In Memphis, McIlroy led Koepka by a stroke going into the final round and it was Koepka who quickly erased the deficit with three birdies in his first six holes. McIlroy, meanwhile, was the only player in the top 10 who failed to break par and for a long while was the only player in the field not to make a birdie that day.

This time it was McIlroy who came out swinging, rolling in four birdies in his first 13 holes. He eventually finished the week tied for 11th in strokes-gained:putting—long the Achilles heel of his game—and more tellingly led the field in the final round.

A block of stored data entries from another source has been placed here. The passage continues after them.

Computed values

compound, space group, functional, work function Φ [eV]
Zr4AlGe(2 0 1) surface, I422, DFT-r2SCAN, 3.61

Ba3Ca3SeS5 (Cm) by r²SCAN-L -> mixing enthalpy with respect to R3̄m BaCaS₂ and R3̄m BaCaSe₂ 4.286 meV/atom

Simulation summary

HSE predicts that cubic Ti3Sn [Pm-3m] has a volume of 17.8 Å³ per atom.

Computed values

| crystal | symmetry | theory | average volume per atom [Å³ per atom] |
|---|---|---|---|
| AgHF₂ | R3̄m | r2SCAN meta-GGA | 14.0 |
| Ag₅Cl₃IBr | Imm2 | PET-OMAD-S (machine-learned potential) | 22.1 |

Calculated properties

W (110), bare, reaction HfCl4 → HfCl3* + Cl* at a full inhibitor layer of 1-hexene (bound by BuCHCH2 → C6H11* + ½ H2; 3.4 per nm²), less one molecule per cell,, 1.48 nm² cell; r²SCAN+rVV10 (remark: the inhibitors move aside, over an unknown barrier); reacting Hf-Cl distance at the transition state: 2.71 Å; reacting Hf-W distance at the transition state: 3.09 Å; reacting Cl-W distance at the transition state: 2.50 Å
bare Ru(0001), reaction HfCl4 → HfCl3* + Cl* at a full inhibitor layer of (dimethylamino)trimethylsilane (bound by SiMe3(NMe2) → SiC5H14N* + ½ H2; 1.9 per nm²), 1.57 nm² cell; r²SCAN+rVV10 (remark: the inhibitors move aside, over an unknown barrier); reacting Hf-Cl distance at the transition state: 3.30 Å; reacting Hf-Ru distance at the transition state: 2.51 Å; reacting Cl-Ru distance at the transition state: 3.26 Å
Cu (111), bare, reaction HfCl4 → HfCl3* + Cl* at a full inhibitor layer of hexafluoroacetylacetone (enol) (bound by Hhfac → C5HO2F6* + ½ H2; 2.7 per nm²), less one molecule per cell,, 1.48 nm² cell; r²SCAN+rVV10 (remark: the inhibitors move aside, over an unknown barrier); reacting Hf-Cl distance at the transition state: 3.20 Å; reacting Cl-Cu distance at the transition state: 2.34 Å
Pt (111), bare, reaction HfCl4 → HfCl3* + Cl* at a full inhibitor layer of 3-hexyne (bound by hexyne → C6H9* + ½ H2; 3.0 per nm²), less one molecule per cell,, 1.67 nm² cell; r²SCAN+rVV10; reacting Hf-Cl distance at the transition state: 3.59 Å; reacting Hf-Pt distance at the transition state: 3.60 Å; reacting Cl-Pt distance at the transition state: 2.39 Å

compound	symmetry	case	experiment	method	result
hexagonal digallium trisulfide	P61	Cd at the Ga position (Cd_Ga) (site 2 of 2), 1/12 substitution	undoped Ga2S3 (α, monoclinic, Cc): optical gap = 3.44 eV	SCAN0	theoretical largest energy gap near the Fermi level 2.692 eV; theoretical E_gap (HOMO-LUMO) 2.692 eV; total spin moment per cell 1 μB; largest local spin magnetic moment μ_spin 0.405 μB
Y2C3N6	C2/m	-	-	HSE	theoretical largest energy gap near the Fermi level 3.570 eV; theoretical E_gap (HOMO-LUMO) 3.570 eV
K4MnCl6 (potassium hexachloromanganate(II))	Im-3m	Br at the Cl position (Br_Cl), 1/18 substitution	-	HSE	theoretical largest energy gap near the Fermi level 4.449 eV; theoretical E_gap (HOMO-LUMO) 4.449 eV; total spin moment per cell 15 μB; largest local spin magnetic moment μ_spin 4.627 μB
Cs4Cu2SbBi	Amm2	neutral vacant Cs site (Va_Cs) (16-fold site), 32-atom host supercell	-	DD-RSH-CAM	theoretical largest energy gap near the Fermi level 1.363 eV; total spin moment per cell 1 μB; largest local spin magnetic moment μ_spin 0.093 μB
MoI3	Pmmn	-	-	HSE	theoretical largest energy gap near the Fermi level 2.533 eV; theoretical E_gap (HOMO-LUMO) 2.533 eV; largest local spin magnetic moment μ_spin 2.313 μB
Ba2ScAsO6	Fm-3m	N substituting for O, 1 in 24	-	GGA-PBEsol	theoretical largest energy gap near the Fermi level 2.089 eV; theoretical E_gap (HOMO-LUMO) 0.000 eV
potassium sodium magnesium phosphide KNaMg2P2	P4mm	neutral interstitial Mg (Mg_i), 24-atom host supercell	-	PBE0-1/3	theoretical largest energy gap near the Fermi level 1.125 eV; theoretical E_gap (HOMO-LUMO) 0.875 eV
Mg2SiO4 (dimagnesium silicate)	Cmc21	-	Mg2SiO4 (forsterite, Pnma): band gap = 7.8 eV	vdW-DF-cx	theoretical largest energy gap near the Fermi level 4.875 eV; theoretical E_gap (HOMO-LUMO) 4.875 eV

Koepka, for all his big-game dominance, on the other hand, was the one out of sorts around East Lake. On the seventh hole, he blew his tee shot left and into the trees, never to be found. A birdie by McIlroy and a double by Koepka dropped Koepka two back of McIlroy, and he never caught him after that.

McIlroy wasn’t without his moments, but this time he overcame them. Most were sparked by the club that had haunted him time and again in the past.

Among the big putts: A 10-footer to save par on the third; a 23-footer for birdie on the seventh; a testy five-and-a-half footer to save par on the eighth; a 12-footer for birdie on 13; a clutch eight-footer to save par on 16.

Then he delivered two final birdies to cap off the win, a 15-footer on 17 and a six-footer on the last.

While Koepka began to fade—a missed par putt from four feet on 12 and bogeys on each of the next two holes—Xander Schauffele charged, climbing within one after he’d birdied 12 playing ahead of McIlroy. But that was as close as he’d get the rest of the way with five pars sandwiched around a bogey on 14.

Rory? He never got rattled, was never too high or too low. Standing across from Koepka didn't seem to bother him, either.

“Once I saw I was in the final group with Brooks, it just took me back to Memphis a few weeks ago, and I felt like I learned a few lessons that day,” he said. “I think one of the biggest things is sometimes I try to treat Sundays the same as a Thursday or Friday, and they're not.

“Brooks went out there in Memphis and shot 65 and just basically dominated the tournament, dominated me. And I realized if I want to become the dominant player in the world again, I need to be more like that.”

On this day he was. And perhaps many more ahead.